Wednesday, June 21, 2006


[Personal opinion upon watching Crash (Best Picture, 78th Academy Awards)]

2005 was a horrible year for movies. 2006 more than just made up for it. I'm talking about class, not cash.

Movies that were running for Oscars in 2006 were far, far better than their 2005 counter-parts. We didn't have any cliches like Million Dollar Baby. We did not have half-crack movies like Sideways. We did not have flicks like The Aviator that wish to cash on a good cast and crew. We did not have good movies like Hotel Rwanda that were in the list only to be rejected in the name of political correctness.

This year, all five nominations were superb movie. Each different in taste and content. Each carrying a hint of the indie flavor. I doubt if there has been any better a bunch of movies in the same year.

I liked this years movies because they all moved away from the 'portreyal mode' to 'question mode'.

Munich could so easily have been a pro-Jewish bashing of Palestinians, yet it stuck to the truth and asked us some deep, righteous, and morally absorbing questions. Brokeback Mountain pushed the religion-over-humanity policy to its limits. Good Night and Good Luck made us question the recently rejuvenated act of political witch-hunting and the justifications of sacrificing humanity in the name of security. Capote followed the footsteps of Dead Man Walking and asked us again if we have the right to take away life that we cannot re-instate.

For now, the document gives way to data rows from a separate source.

DFT results

r2SCAN+rVV10 gives MnGeO7S (P-3) a bulk modulus K of 69 GPa.

r2SCAN meta-GGA predicts that NaInH4 (Cmcm) has a bulk modulus K of 13 GPa.

r2SCAN meta-GGA predicts that ZrRb2Te3O12 (R-3m) has a bulk modulus K of 117 GPa.

DFT (PBEsol) predicts that Zn10Sc4Sr3 (P-6m2) has a bulk modulus K of 43 GPa.

r2SCAN+rVV10 gives Cs4Sb4TeS7 (P-1) a bulk modulus K of 18 GPa.

r2SCAN meta-GGA predicts that Mg4HgS5 (I-4) has a bulk modulus K of 59 GPa.

r2SCAN meta-GGA gives Ca3Os4Si4 (I4/mmm) a bulk modulus K of 86 GPa.

r2SCAN meta-GGA predicts that Ti7C6N (C2/m) has a bulk modulus K of 269 GPa.

r2SCAN meta-GGA predicts that SnZr3N (Cmcm) has a bulk modulus K of 144 GPa.

r2SCAN meta-GGA gives LaAgO2 (R-3m) a bulk modulus K of 99 GPa.

r2SCAN meta-GGA predicts that AlCu14Sc (Pmm2) has a bulk modulus K of 145 GPa.

r2SCAN meta-GGA gives Gd3Si2O6Cl5 (C2/m) a bulk modulus K of 54 GPa.

r2SCAN meta-GGA predicts that Al3Na (Cmcm) has a bulk modulus K of 49 GPa.

DFT (PBEsol) predicts that Re3W3Nb2N12 (P-62m) has a bulk modulus K of 255 GPa.

r2SCAN meta-GGA predicts that Zr2GaAl3 (P63/mmc) has a bulk modulus K of 121 GPa.

r2SCAN meta-GGA gives L12 AgCu3 a bulk modulus K of 142 GPa.

r2SCAN+rVV10 gives BaSe2 (I4/mcm) a bulk modulus K of 42 GPa.

r2SCAN meta-GGA predicts that NaHf2NS2 (P-3m1) has a bulk modulus K of 106 GPa.

r2SCAN+U gives Ni5O8 (R-3m) a bulk modulus K of 131 GPa.

DFT (PBEsol) predicts that ScIn3S6 (R3) has a bulk modulus K of 82 GPa.

r2SCAN+U gives V2O5 (P4/nmm) a bulk modulus K of 51 GPa. As measured, V2O5 (Pmmn) has a bulk modulus of 50 GPa.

I loved these movies. All of them to my heart's content. They challenged my soul, emotionally. They asked the questions that opened the windows and let in some fresh air in my mind.

Crash was a bit different. It didn't leave me with any feeling at all. It was brute and direct. It didn't bother windows, it just took down my mind. I don't remember watching a more engaging and manipulating movie. It was a crusade against prejudice, deceit, lies, and false nobility.

Till this day, the very though of Crash fills my heart with shame, makes it impossible to face the man in the mirror, and points out my slavery of stereotypes.

I loved it most. Mostly because it made me hate myself so much.